The next morning was steaming hot as we set out across the north of the city and up a hill lined with big trees and gorgeous old mansion houses to a park at the top. There were two attractions we had trekked up for - the Matisse museum and another Roman arena (help us, we have a problem!) Unfortunately the Matisse museum was closed for its 50th anniversary celebrations, and the arena was a bit worse for wear - hardly anything was left, just the outside wall and a few columns, and we also couldn't go inside. It still looks as though they hold concerts there though as sound equipment and a stage was set up. We did go into the free archaeological museum which was worth a brief look, mainly for the remains of the Roman baths out the back.
There were also some really nice gardens overlooking the city, and after strolling around there and getting some photos we headed back to town. We went a route that from our map looked a scenic pathway along the river, but in reality was a fairly dry canal through an industrial area. The highlights were watching some ducks hitching a ride down the fast-flowing currents, and seeing the number of old 1980s Peugeot 205s (Simon's first car, he has a soft spot for them!) still in operation.

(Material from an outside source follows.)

-0.069", "H -2.416 -0.043 0.842", "H -2.435 0.660 -1.473", "H 0.160 -0.591 -1.721", "H -0.642 -3.026 -0.027", "H -1.219 -2.387 1.263", "H -0.308 -2.397 -2.111", "H 1.203 -1.330 -2.646", "H 0.792 -1.731 0.794", "H 2.213 -1.337 1.397"], "saddle 3": ["F 0.532 1.732 0.574", "Si 1.085 0.156 0.884", "F 1.917 0.649 2.259", "O 2.456 0.342 -0.148", "Si 2.655 1.203 -1.505", "O 1.243 1.136 -2.381", "Si -0.206 0.479 -1.975", "O 0.019 -0.393 -0.580", "F 1.402 -1.461 1.184", "F -1.524 -2.265 2.118", "O -1.145 -2.492 -0.289", "O -2.529 1.498 1.228", "O -0.450 -0.045 1.924", "H 2.953 2.630 -1.245", "H 3.735 0.605 -2.321", "H -1.204 1.551 -1.786", "H -0.647 -0.469 -3.018", "H -0.519 -1.429 -0.465", "H -1.339 -2.497 0.734", "H -0.555 -3.241 -0.470", "H -3.356 0.994 1.284", "H -2.463 1.756 0.294", "H -0.855 -0.988 2.042", "H -1.205 0.551 1.659"], "intermediate 3": ["F -0.466 2.314 0.581", "Si 0.435 0.910 0.907", "F 1.000 1.474 2.381", "O 1.792 1.509 0.026", "Si 1.917 2.529 -1.224", "O 0.682 2.210 -2.293", "Si -0.597 1.196 -2.161", "O -0.324 0.252 -0.806", "F 1.119 -0.607 1.067", "F -1.187 -1.683 3.008", "O -0.518 -2.259 -1.133", "O -0.826 -3.585 1.194", "O -1.047 0.226 1.661", "H 1.806 3.951 -0.827", "H 3.199 2.300 -1.925", "H -1.842 1.969 -2.009", "H -0.659 0.282 -3.317", "H -0.603 -2.758 -0.273", "H 0.287 -2.603 -1.552", "H -0.377 -0.777 -0.903", "H -0.024 -4.076 1.431", "H -0.940 -2.912 1.913", "H -1.727 0.875 1.888", "H -1.099 -0.737 2.365"], "saddle 4": ["F -0.307 2.456 0.626", "Si 0.529 1.082 1.151", "F 1.248 1.760 2.471", "O 1.768 1.375 0.020", "Si 1.895 2.283 -1.319", "O 0.607 1.983 -2.316", "Si -0.767 1.101 -2.111", "O -0.607 0.156 -0.767", "F 1.067 -0.479 1.363", "F -1.661 -1.582 2.592", "O 0.111 -2.344 -1.117", "O -0.550 -3.610 1.194", "O -0.948 0.582 1.943", "H 1.917 3.734 -1.025", "H 3.130 1.894 -2.035", "H -1.908 2.015 -1.916", "H -0.959 0.242 -3.300", "H -0.397 -2.766 -1.827", "H -0.119 -2.850 -0.294", "H -0.332 -0.805 -0.895", "H 0.235 -3.909 1.678", "H -0.933 -2.892 1.748", "H -1.328 -0.622 2.291", "H -1.691 1.193 1.845"], "the products' complex": ["F 0.555 2.028 -3.461", "Si 0.054 1.226 -2.130", "F 0.619 -0.224 -2.822", "O 1.064 1.029 -0.841", "Si 1.456 1.833 0.533", "O 0.237 1.753 1.624", "Si -1.082 0.951 2.181", "O -0.997 -0.655 1.847", "F -1.461 0.586 -2.128", "F -0.592 2.663 -1.513", "O 1.443 -1.893 1.283", "O -1.959 -1.640 -0.399", "O 0.494 -2.534 -1.246", "H 2.647 1.164 1.092", "H 1.729 3.258 0.259", "H -1.094 1.106 3.649", "H -2.288 1.531 1.549", "H -2.080 -0.881 -0.997", "H 0.611 -1.482 1.609", "H 0.933 -2.327 -0.388", "H -1.411 -1.007 0.999", "H -1.129 -2.064 -0.736", "H 1.582 -2.665 1.852", "H 0.667 -1.760 -1.816"], "saddle 5": ["F -2.701 -0.242 -1.322", "Si -1.229 0.075 -0.573", "F -0.785 1.211 -1.749", "O -1.914 1.274 0.466", "Si -1.525 2.822 0.742", "O 0.130 2.956 0.692", "Si 1.257 1.830 0.300", "O 0.480 0.362 0.206", "F -0.501 -1.189 -1.452", "F -0.260 -3.055 1.254", "O 1.775 -1.614 0.750", "O 2.081 -1.985 -1.906", "O -1.570 -1.157 0.724", "H -2.082 3.744 -0.274", "H -1.985 3.218 2.091", "H 2.264 1.720 1.375", "H 1.895 2.191 -0.980", "H 1.068 -2.284 1.005", "H 1.103 -0.584 0.494", "H 1.137 -1.720 -1.922", "H 2.101 -2.881 -2.275", "H 2.076 -1.887 -0.155", "H -1.855 -0.747 1.555", "H -0.961 -2.059 0.954"], "intermediate 4": ["F -2.767 -0.241 -1.305", "Si -1.309 0.040 -0.533", "F -0.801 1.175 -1.689", "O -1.923 1.285 0.493", "Si -1.513 2.840 0.686", "O 0.145 2.954 0.646", "Si 1.294 1.842 0.303", "O 0.513 0.363 0.269", "F -0.539 -1.194 -1.417", "F -0.400 -3.146 1.202", "O 1.881 -1.725 0.811", "O 2.065 -1.864 -1.927", "O -1.581 -1.147 0.739", "H -2.049 3.716 -0.380", "H -1.974 3.310 2.010", "H 2.299 1.781 1.382", "H 1.922 2.144 -0.996", "H 1.180 -2.379 1.027", "H 1.049 -0.481 0.529", "H 1.114 -1.629 -1.888", "H 2.096 -2.721 -2.378", "H 2.127 -1.928 -0.123", "H -1.890 -0.743 1.563", "H -0.938 -2.253 0.978"], "saddle 6": ["F -1.840 0.376 0.317", "Si -0.547 0.929 1.246", "F 0.959 1.422 1.826", "O -0.305 -0.646 1.831", "Si 0.975 -1.534 2.285", "O 2.140 -1.460 1.112", "Si 2.289 -0.576 -0.265", "O 0.843 0.162 -0.546", "F -1.448 1.520 2.494", "F -1.458 2.450 -1.991", "O -0.522 -0.035 -2.779", "O -2.181 -1.758 -1.348", "O -0.582 2.350 0.237", "H 0.546 -2.942 2.422", "H 1.574 -1.057 3.553", "H 2.617 -1.473 -1.395", "H 3.347 0.434 -0.063", "H -0.973 0.828 -2.673", "H -2.067 -1.113 -0.620", "H 0.368 0.061 -1.429", "H -1.689 -2.543 -1.063", "H -1.165 -0.702 -2.444", "H -1.085 2.400 -1.024", "H 0.207 2.906 0.316"], "saddle 7": ["F 1.865 1.277 -1.060", "Si 0.473 1.126 -0.125", "F 1.158 2.163 0.984", "O -0.508 2.212 -0.952", "Si -0.859 2.325 -2.542", "O -0.542 0.862 -3.247", "Si 0.028 -0.544 -2.585", "O 0.089 -0.342 -0.961", "F -0.602 0.653 1.084", "F 1.960 -0.385 1.065", "O -1.056 -2.366 0.517", "O -0.555 -0.003 3.749", "O 0.796 -1.969 2.421", "H -0.018 3.348 -3.202", "H -2.291 2.647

We made it back to the old town and up another park on a hill, this one with a view to the harbour from one side, and over the old town and the long promenade of Nice beach to the other - beautiful. After all that walking we refreshed ourselves with some more gelato, then a beer and some people watching on one of the squares. For dinner we sampled more farcis and another traditional Nicoise snack - socca, a chickpea-flour pancake. It was okay but could have used some sauce with it to liven it up.
A stroll along the beach promenade as the sun set finished the evening off nicely.